At the time, production from the platform was already shut down to allow pre-planned maintenance work to be carried out on its compressors.
EnQuest said it had since “reviewed all options for a potential restart” of what is a “late-life asset”, but concluded that bringing forward decommissioning was the better option.
An EnQuest spokeswoman said the firm would work with regulators to secure necessary approvals to deliver a safe and efficient decommissioning programme.
About 130 people were working on Heather Alpha during its maintenance shutdown in October.
The spokeswoman said EnQuest was “already engaged in speaking to staff and contractors to clarify plans to continue safe and efficient operations during the decommissioning phase of this asset”.
The Heather field was discovered in 1973 and developed by operator Unocal, with a fixed, steel platform.

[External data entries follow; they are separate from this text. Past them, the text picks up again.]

| compound | space group | case | method | remark | highest phonon wavenumber at q = 0 (without LO–TO splitting) [1/cm] | experiment |
|---|---|---|---|---|---|---|
| wurtzite cadmium(II) selenide | - | uniaxially strained by -3% along [0001] | PBE+D3 | without LO-TO splitting | 191 | - |
| orthorhombic InAl₂N₃ | Cmc2₁ | - | DFT (PBE) | without LO-TO splitting | 693 | - |
| Al3GaN4 | Pm-3m | at 3 GPa | DFT (PBEsol) | without LO-TO splitting | 687 | - |
| 4H-germanium | - | (0001) biaxial strain, ε = -1% | GFN1-xTB (tight binding) | without LO-TO splitting | 238 | unstrained Ge (diamond cubic, Fd-3m): highest zone-centre phonon = 300.5 cm⁻¹ (300 K, micro-Raman spectroscopy) |
| In3Al2As3Bi2 | R3m | - | PET-OMat-S (machine-learned potential) | without LO-TO splitting | 329 | - |
| Na3As-type trirubidium antimonide | - | - | DFT (PBEsol) | without LO-TO splitting | 93 | - |
| orthorhombic CuY₂TlS₄ | Cmcm | - | PET-MAD-S 1.6 (machine-learned potential) | without LO-TO splitting | 328 | - |
| monoclinic NiCo₂RuSi₈ | C2/m | - | SevenNet-0 (machine-learned potential) | without LO-TO splitting | 350 | - |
First-principles data

Compound & Symmetry & experiment & Method & Remark & E_form [eV atom⁻¹] \\
\hline
orthorhombic Nb-Au-Pd compound NbAuPd & Cmme, No. 67 & - & SevenNet-0 (machine-learned potential) & - & -0.17 \\
tetragonal Ir2LaB2N & I4/mmm, No. 139 & - & PET-OMAD-S (machine-learned potential) & - & -0.88 \\
monoclinic MgZn3S4 (magnesium zinc sulfide) & C2/m, No. 12 & - & r2SCAN meta-GGA & - & -0.93 \\
Si4CGe3 & P-4m2 & - & r2SCAN meta-GGA & - & 0.24 \\
monoclinic Al3In3P5Sb & Cm, No. 8 & - & DFT (PBEsol) & - & -0.29 \\
rhombohedral CrB2 (chromium boride) & R-3m, No. 166 & CrB2 (P6/mmm): formation enthalpy = -130 kJ/mol (298 K) & BEEF-vdW & - & -0.41 \\
orthorhombic AuAsS & Pnma, No. 62 & - & DFT (PBEsol) & - & 0.04 \\
tetragonal LuPtGe3 (lutetium platinum germanide) & I4mm, No. 107 & - & r2SCAN-L & - & -0.37 \\
monoclinic AgCuO2 (silver copper oxide) & C2/m, No. 12 & - & DFT-LDA & doubtful: it includes the strain energy of another functional's geometry & -0.56 \\
tetragonal Ta2WSi2 (tantalum tungsten silicide) & P4/mbm, No. 127 & - & DFT-LDA & - & -0.46 \\
rhombohedral Pd-Cu-Sn compound Pd2CuSn4 & R-3m, No. 166 & - & MACE-MPA-0 (machine-learned potential) & - & -0.31 \\
trigonal TaSiGe & P3212, No. 153 & - & r2SCAN meta-GGA & - & -0.30 \\
orthorhombic Ti-W-Ni-Pd compound Ti6W3NiPd2 & Immm, No. 71 & - & r2SCAN+rVV10 & - & -0.24 \\
tetragonal Ta-V-Cr-Ga compound TaVCr4Ga2 & I4/mmm, No. 139 & - & DFT (PBEsol) & doubtful & 0.01 \\
tetragonal Ti-Pd-Zn compound TiPd2Zn & I4/mmm, No. 139 & - & r2SCAN-L & - & -0.57 \\
monoclinic Sr2LaTaO6 (strontium lanthanum tantalum oxide) & C2/m, No. 12 & - & r2SCAN meta-GGA & - & -3.36 \\
GeV2S4Se2 & P-3m1 & - & HSE06 hybrid DFT & doubtful: it includes the strain energy of another functional's geometry & -0.69 \\
hexagonal Mg3CdB8 (magnesium cadmium boride) & P6/mmm, No. 191 & - & DFT-LDA & doubtful: it includes the strain energy of another functional's geometry & 0.00 \\
rhombohedral Pb2CdSnTe4 (lead cadmium tin telluride) & R3m, No. 160 & - & HSE06 hybrid DFT & - & -0.40 \\
hexagonal Nb-Fe-Ir compound NbFeIr6 & P-6m2, No. 187 & - & HSE06 hybrid DFT & not the ground state & -0.44 \\
hexagonal Ag5Si (silver silicide) & P-62m, No. 189 & - & vdW-DF3-opt2 & doubtful: it includes the strain energy of another functional's geometry & 0.11 \\
Nb5Ru & P4/mmm & - & LDA+SOC & doubtful: it includes the strain energy of another functional's geometry & -0.10 \\
tetragonal Sr2LaAgF8 (strontium lanthanum silver fluoride) & I4/mmm, No. 139 & - & PET-MAD-S 1.6 (machine-learned potential) & - & -3.82 \\
TaNbZnNi & P4mm & - & DFT-LDA & - & -0.16 \\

Production began in 1978, reaching a peak of 36,000 barrels of oil equivalent per day in 1982.
The license operatorship subsequently changed to DNO in 1996, then to Lundin in 2004.
EnQuest became the operator in 2010, when it was formed from the demerged UK North Sea assets of Petrofac and Lundin.
EnQuest held a 100% interest in Heather while it was in production. Its decommissioning liability is 37.5%.
The company said it would weigh up options for continuing production from the Broom field, which was developed as a subsea tieback to Heather and came on stream in 2004.